Reinterpreting the fable as symbolizing the rejection and the acceptance of that which is different, his ballet The Beast and the Beauty inverts the title to shift the emphasis: the Beast is less a man transformed into an animal than a revealer of the animal that lives in all of us. It is the story of a transgression: the Beast will become human, while Beauty will eventually overcome her disgust and her inhibitions to find within herself the way of the heart and the body and to be open to another being.

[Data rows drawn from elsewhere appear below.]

Sr2GdIrO6 [C2/m]; r2SCAN meta-GGA; crystal density 7.36 g/cm3; energy relative to the most stable decomposition products 5 meV/atom; E_coh per atom 5.73 eV per atom
CuNiSb2 [P-3m1, no. 164]; r2SCAN meta-GGA; crystal density 8.31 g/cm3; energy relative to the most stable decomposition products 14 meV/atom; E_coh per atom 3.54 eV per atom; N(E_F) 0.35 per eV per atom
Cu2SiSe2S [Cmc21, no. 36]; r2SCAN meta-GGA; crystal density 4.90 g/cm3; energy relative to the most stable decomposition products 32 meV/atom; E_coh per atom 3.81 eV per atom
BiGa8As7 [F-43m, no. 216]; HSE06 hybrid DFT; crystal density 5.59 g/cm3; energy relative to the most stable decomposition products 34 meV/atom
Ba(BF4)2 [C2/m]; r2SCAN+rVV10; crystal density 3.83 g/cm3; energy relative to the most stable decomposition products -91 meV/atom; E_coh per atom 5.53 eV per atom
LaReN3 [R-3c]; r2SCAN meta-GGA; crystal density 9.96 g/cm3; energy relative to the most stable decomposition products -92 meV/atom; E_coh per atom 6.11 eV per atom; N(E_F) 0.21 per eV per atom
SnRb2O2 [P212121, no. 19]; r2SCAN meta-GGA; crystal density 4.37 g/cm3; energy relative to the most stable decomposition products -14 meV/atom; E_coh per atom 3.60 eV per atom
Pd2Mn [Pnma, no. 62]; r2SCAN meta-GGA; crystal density 9.96 g/cm3; energy relative to the most stable decomposition products -13 meV/atom; E_coh per atom 4.26 eV per atom; N(E_F) 0.20 per eV per atom
SnMnZnO4 [P4122, no. 91]; r2SCAN+U; crystal density 5.93 g/cm3; energy relative to the most stable decomposition products -2 meV/atom
Sn3TiCa4Si4O20 [P-1, no. 2]; PBE0; crystal density 4.28 g/cm3; energy relative to the most stable decomposition products 3 meV/atom
In2ZnCu2S5 [Cm, no. 8]; r2SCAN+rVV10; crystal density 4.69 g/cm3; energy relative to the most stable decomposition products 12 meV/atom; E_coh per atom 3.75 eV per atom
Mo3BaO10 [P21/c, no. 14]; r2SCAN+U; crystal density 5.00 g/cm3; energy relative to the most stable decomposition products 6 meV/atom
Al5In3O12 [Ia-3d, no. 230]; r2SCAN meta-GGA; crystal density 5.38 g/cm3; energy relative to the most stable decomposition products 48 meV/atom; E_coh per atom 5.68 eV per atom
MnAsO4 [P21/c, no. 14]; r2SCAN meta-GGA; crystal density 4.47 g/cm3; energy relative to the most stable decomposition products -3 meV/atom; E_coh per atom 4.56 eV per atom
W3MoS8 [P-6m2]; r2SCAN+rVV10; crystal density 6.91 g/cm3; energy relative to the most stable decomposition products 0 meV/atom; E_coh per atom 5.59 eV per atom
PaDyO4 [I41/amd, no. 141]; r2SCAN meta-GGA; crystal density 9.87 g/cm3; energy relative to the most stable decomposition products -168 meV/atom
Li2Sm2Si3 [Cmcm]; r2SCAN meta-GGA; crystal density 4.92 g/cm3; energy relative to the most stable decomposition products -15 meV/atom; N(E_F) 0.15 per eV per atom
Y5Mg4Ru4 [I4/mmm]; r2SCAN meta-GGA; crystal density 5.58 g/cm3; energy relative to the most stable decomposition products 29 meV/atom; E_coh per atom 4.28 eV per atom; N(E_F) 0.50 per eV per atom
Heusler SnFeCo2 [Fm-3m, no. 225]; r2SCAN meta-GGA; crystal density 9.17 g/cm3; energy relative to the most stable decomposition products 59 meV/atom; E_coh per atom 4.40 eV per atom; N(E_F) 0.14 per eV per atom
PaNaO3 [Pm-3m, no. 221]; r2SCAN meta-GGA; crystal density 6.18 g/cm3; energy relative to the most stable decomposition products 95 meV/atom; E_coh per atom 6.42 eV per atom
Mo2O5 [I-4]; r2SCAN+U; crystal density 4.78 g/cm3
Y3Cu2Ga3 [Cmcm]; r2SCAN meta-GGA; crystal density 6.24 g/cm3; energy relative to the most stable decomposition products 17 meV/atom; E_coh per atom 4.19 eV per atom; N(E_F) 0.52 per eV per atom
cubic AlLaO3 [Pm-3m, no. 221]; r2SCAN meta-GGA; crystal density 6.55 g/cm3; energy relative to the most stable decomposition products -66 meV/atom; E_coh per atom 6.82 eV per atom; vs experiment: AlLaO3 (rhombohedral perovskite, R-3c): density 6.51 g/cm³
MoLa2N3 [Immm, no. 71]; r2SCAN meta-GGA; crystal density 7.26 g/cm3; energy relative to the most stable decomposition products 39 meV/atom; E_coh per atom 5.91 eV per atom; N(E_F) 0.45 per eV per atom
Sn2BeMgAs4 [I-4, no. 82]; r2SCAN+rVV10; crystal density 4.82 g/cm3; energy relative to the most stable decomposition products 23 meV/atom; E_coh per atom 3.41 eV per atom
Ga3Au2 [P63/mmc, no. 194]; r2SCAN meta-GGA; crystal density 10.66 g/cm3; energy relative to the most stable decomposition products 1 meV/atom; E_coh per atom 3.29 eV per atom; N(E_F) 0.27 per eV per atom
ScS2 [Immm]; r2SCAN meta-GGA; crystal density 3.11 g/cm3; E_coh per atom 5.02 eV per atom
InPt7Ge2 [I4/mmm, no. 139]; r2SCAN meta-GGA; crystal density 16.47 g/cm3; energy relative to the most stable decomposition products 4 meV/atom; E_coh per atom 5.43 eV per atom; N(E_F) 0.34 per eV per atom
Zr3O [Cmmm]; r2SCAN meta-GGA; crystal density 6.76 g/cm3; energy relative to the most stable decomposition products -9 meV/atom; E_coh per atom 6.49 eV per atom; N(E_F) 0.44 per eV per atom
SnLa2Se [I41/amd, no. 141]; r2SCAN meta-GGA; crystal density 6.09 g/cm3; energy relative to the most stable decomposition products 2 meV/atom; E_coh per atom 5.01 eV per atom; N(E_F) 0.20 per eV per atom
Sn2Te5 [C2/m, no. 12]; r2SCAN meta-GGA; crystal density 6.15 g/cm3; energy relative to the most stable decomposition products 33 meV/atom; E_coh per atom 2.68 eV per atom; N(E_F) 0.20 per eV per atom
Ga5Lu3O12 [Ia-3d, no. 230]; r2SCAN meta-GGA; crystal density 7.85 g/cm3; energy relative to the most stable decomposition products -24 meV/atom; E_coh per atom 5.85 eV per atom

And yet the traditional happy ending ("the were married and lived happily everafter") is elusive… Is the unlikely, stereotypical, universally pleasing "Prince Charming" just a fantasy?
THE BALLET
Interweaving disguises and metamorphoses, unfolding in illusions that go back to the myths of our collective memory, the images on the stage seem to fit inside of each other and come apart like a nest of dolls. The staging is constructed mirror-fashion, with the beginning and the end of the ballet echoing one another.